In his post The Argument Over Inequality, Ezra Klein suggests the myth of individual exceptionalism undermines society. I agree. American exceptionalism romanticizes the notion that we are a nation of individuals.

Tacit in the notion of a nation of individuals is that responsibility for organizations are preordained to be individualized (e.g., the buck stops here), and as a consequence run from a top-down structure.
A top-down hierarchy is inherently unstable - it assumes the ethical and operational infallblity of those at the top.
A pope is as corruptible as a pauper, if not more susceptible. A top-down hierarchy allows for an intellectually lazy, disengaged underclass. Further, it nurtures self-serving behavior in those in charge (e.g., see Enron scandal).

Klein retells the story of iconic inventor Alexander Graham Bell and his lesser known, would-be competitor, Elisha Gray.
On Feb. 14, 1876, Elisha Gray entered the U.S. Patent Office. Like Bell, he meant to patent a device for "transmitting vocal sounds telegraphically." Unlike Bell, the device in his patent actually worked. But Gray was a few hours too late. Bell's representative had come earlier in the morning to assert Bell's claim. In the log books, Bell is the fifth applicant that day and Gray is the 39th. And so it is Bell's name we remember. Meanwhile, Antonio Meucci, an Italian stage technician, had applied for a "caveat" -- a placeholder patent -- five years before either Gray or Bell. But lacking the $10 necessary to pay the patent office, his claim lapsed.
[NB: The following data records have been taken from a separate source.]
With rev-vdW-DF2, we obtain for the reaction ScCp3(g) + 3/2 [Al(N(CH3)2)3]2(g) → Al3Sc(s) + 9 CH3NCH2(g) + 15/2 C2H2(g) + 9/2 H2(g) (remark: this method missed its lab check, putting depositions too far uphill) an electronic energy of reaction of 33.06 eV, a reaction Gibbs energy at 200 °C with all gaseous species at partial pressures of 1 bar of 16.40 eV, a reaction Gibbs energy at 300 °C with all gaseous species at partial pressures of 1 bar of 13.42 eV and a reaction Gibbs energy at 400 °C with all gaseous species at partial pressures of 1 bar of 10.43 eV.
Calculations on the etch step (*O)3Si(SH) + HCl(g) → (*O)3SiCl + H2S(g) (HCl replacing SH) on single-silanol-terminated (101) surface of α-cristobalite SiO2 with a hydroxyl density of 4.9 nm⁻² (1.63 nm² cell) with RPBE//r²SCAN+rVV10 (remark: r2SCAN+rVV10 missed its lab check on barriers; a higher saddle may lie on the way; a lower path may exist; the saddle covers only a later part of the step; the saddle covers only part of the step) yield a transition-state energy relative to the adsorbed products of 1.76 eV.
With PBEsol, we obtain for polar orthorhombic (Pca21) Hf0.5Zr0.5O2 with La on 3.12% of the cation sites and F on 1.56% of the anion sites (stress-free, one quasi-random Zr16Hf15LaO63F cell, single domain, axis 1 the long one and 3 along the polarization as counted from fluorite) (remark: not checked against measurements) a piezoelectric tensor component d33 of -2.5 pm/V, a piezoelectric tensor component d31 of -2.8 pm/V, a piezoelectric tensor component d32 of -2.2 pm/V, a piezoelectric tensor component d15 of -3.1 pm/V, a piezoelectric tensor component d24 of 8.8 pm/V and a film piezoelectric modulus d33,f under substrate clamping, along c of -4.13 pm/V.
With harmonic transition-state theory on r²SCAN+rVV10//rev-vdW-DF2, we obtain for the reaction CH3CH2CH2CH3* → CH3CH2CH2CH2* + H* on Al-terminated γ-TiAl(110) (remark: the same calculation in rev-vdW-DF2 missed its lab check on barriers; the slab's lower magnetic state isn't used) a log₁₀ of the forward rate constant k_f (s⁻¹) at 200 °C of -2.9, a log₁₀ of the forward rate constant k_f (s⁻¹) at 300 °C of -0.3, a log₁₀ of the forward rate constant k_f (s⁻¹) at 400 °C of 1.5 and a base-10 logarithm of the reactive sticking coefficient at 300 °C of -13.2.
Calculations on a freestanding 1.17-nm-thick (010)-oriented thin film of NiSi (Pnma, #62) (7 atomic layers, with 3.5 O atoms/nm² adsorbed in an ordered layer on the top face, 300 K, current along [100]) with r2SCAN (remark: not checked against measurements) yield a ballistic conductance per unit width for a Fermi level shift of -0.2 eV of 6.10 G₀/nm, a ballistic conductance per unit width for a Fermi level shift of -0.1 eV of 6.79 G₀/nm, a ballistic conductance per unit width for a Fermi level shift of +0.1 eV of 7.57 G₀/nm and a ballistic conductance per unit width for a Fermi level shift of +0.2 eV of 7.80 G₀/nm.
With ωB97X-D3(BJ), we obtain for gaseous Ga(CF3)3⁺ (doublet, cation of: tris(trifluoromethyl)gallium) a shortest center-to-ligand Ga-C distance of 2.028 Å, a maximum centre-to-ligand Ga–C distance of 2.471 Å, a smallest ∠(C–Ga–C) of 99 ° and a maximum C-Ga-C angle of 162 °.
Calculations on the B–Pb pair (neutral atoms, isolated) (lowest electronic state found, head-on collision, by centre-of-mass energy) with scalar-relativistic Hartree-Fock (remark: not checked against measurements) yield a r_min at 300 eV of 0.655 Å, a r_min at 1000 eV of 0.4389 Å and a r_min at 3000 eV of 0.2861 Å.
Calculations on an inhibitor layer of pivalic acid (bound by tBuCOOH + OH* → C5H9O2* + H2O) on amorphous Al2O3 surface with an OH density of 7.2 nm⁻² (1.11 nm² cell) with ωB97M-V//r²SCAN+rVV10 (remark: r2SCAN+rVV10 missed its lab check on layers' densities and losses; one patch of a glass that a learned potential made; the slab has a lower form) yield a reaction energy per added molecule from 0 to 0.9 per nm² of -1.12 eV, a reaction energy per added molecule from 0.9 to 1.8 per nm² of -0.68 eV, a reaction energy per added molecule from 1.8 to 2.7 per nm² of -0.51 eV, a reaction energy per added molecule from 2.7 to 3.6 per nm² of -0.36 eV and a reaction energy per added molecule from 3.6 to 4.5 per nm² of 1.84 eV.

The recognition that luck plays a dominant role in an individual's fortune, or in a country's fortune, or in a society's fortune, or in an institution's fortune, deflates the insidious notion of exceptionalism.
Exceptionalism The perception that a country, society, institution, movement, or time period is "exceptional" (i.e., unusual or extraordinary) in some way and thus does not need to conform to normal rules or general principles.
source: Wikipedia.
Individuals and institutions are limited in the influence they have on their good fortune.

Like Klein, I believe that public policy should, as a matter of fairness, smooth the jagged edges of fate.